Additionally, I am concerned about the privacy and safety implications
associated with the proposal. The current rule requires investment
advisers to provide written notice to clients when opening an account
with a custodian, including custodial information and account details.
While the intent behind this requirement is to enhance transparency,
it also raises privacy concerns. Requiring sensitive account
information to be shared with multiple custodians may expose clients
to increased risks of identity theft, fraud, and unauthorized access
to their financial data.

Furthermore, the proposal grants access to client information to a
wider network of custodians, potentially compromising the privacy and
security of personal financial information.

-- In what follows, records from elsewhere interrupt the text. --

- Zr₃C₂Sb [P6₃/mmc, no. 194]: r2SCAN D_calc 7.11 g/cm³, decomposition energy ΔE_d (compound minus competing phases) -13 meV atom⁻¹, cohesive energy per atom 6.76 eV per atom, DOS(E_F) 0.36 per eV per atom
- Ti₃₃N₃₈ [P4/mmm, no. 123]: r2SCAN modulus of rigidity 67 GPa, Young's modulus 176 GPa
- LiTlBa₂Mg₄Cr₂O₂₄P₄ [R3, no. 146]: r²SCAN+rVV10 net magnetic moment μ 0.0 μ_B/atom
- FeNbSi₂ (1 0 0) [Pbam, no. 55]: r2SCAN surface energy γ 2.2 J m-2
- CaAlSnN3 [Cm]: HSE06 calculated band gap 2.9 eV
- Mg₅N₂Te₂ (0 1 0) [Pbam, no. 55]: r²SCAN+rVV10 surface energy γ 0.7 J m-2
- inverse Heusler Mn2CoSi [F-43m]: r2SCAN D_calc 7.29 g/cm³, decomposition energy ΔE_d (compound minus competing phases) 72 meV atom⁻¹, cohesive energy per atom 4.27 eV per atom, DOS(E_F) 0.45 per eV per atom
- Y2Zr2O7 [Fd-3m]: HSE06 calculated minimum vertical gap between the valence and conduction bands 4.47 eV
- Ga₂Mg₅La₁₀Ge₃O₂₉ [P1, no. 1], element: O, temperature: 1200, vacancies: 2: PET-MAD corrected by r²SCAN+U, by classical dynamics log₁₀ D_tr of O (or upper bound) at 1200 K for a vacancy fraction of 2% on its sublattice (classical MD, DFT-corrected potential) -6.05 cm²/s, logarithm of the oxygen ion conductivity (or its upper limit) at 1200 K with 2% vacancies on the oxygen sublattice -0.44 log₁₀ of S/cm, activation energy of oxygen self-diffusion with 2% vacancies on the oxygen sublattice from molecular dynamics with a DFT-corrected interatomic potential 0.51 eV
- Ti₃Hf₂GaBiPbO₁₆ [P1̄, no. 2]: r²SCAN+rVV10 modulus of rigidity 73 GPa, Young's modulus 192 GPa
- AlBa₃HO₄ (1 1 2) [I4/mcm, no. 140]: band alignment in G0W0 (on r²SCAN's bands) (remark: about 2.1 eV more on a face of like energy) IP (G0W0, most stable surface) 4.11 eV, G0W0 electron affinity -1.77 eV
- Al₃Hg₂Pd₃Ni [I4mm, no. 107]: r2SCAN D_calc 10.28 g/cm³, decomposition energy ΔE_d (compound minus competing phases) 41 meV atom⁻¹, cohesive energy per atom 3.78 eV per atom, DOS(E_F) 0.34 per eV per atom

The increased exposure of
sensitive data, including social security numbers, to multiple third
parties raises concerns about data breaches and unauthorized use of
personal information. Given the rising incidents of data breaches in
recent years, it is crucial that the SEC thoroughly considers the
privacy implications of expanding access to client information and
implements robust safeguards to protect investor privacy.

In light of these concerns, I respectfully urge the SEC to consider
the following recommendations:

1. Provide clear and comprehensive guidance on the definition of
digital assets to avoid confusion and misinterpretation.

2. Evaluate the privacy and security risks associated with expanding
access to client information and ensure that robust safeguards are in
place to protect investor privacy.

3. Engage in a thorough assessment of the potential impact of the
proposed rule on investor privacy and conduct a cost-benefit analysis
to determine if the benefits outweigh the privacy risks.

4. Explore alternative approaches that strike a balance between
investor protection and the privacy concerns inherent in sharing
sensitive financial information with multiple custodians.

In conclusion, while I support the SEC's efforts to enhance
investor protections and address gaps in the custody rule, I believe
it is essential to address the lack of clarity on the definition of
digital assets and carefully consider the privacy and safety
implications associated with the proposed rule. By providing clear
guidance and implementing robust safeguards, the SEC can ensure that
investor privacy is protected while achieving its goal of enhancing
investor protections.

Thank you for considering my concerns. I trust that the SEC will take
these into account and work towards a comprehensive rule that
effectively safeguards client assets without compromising privacy.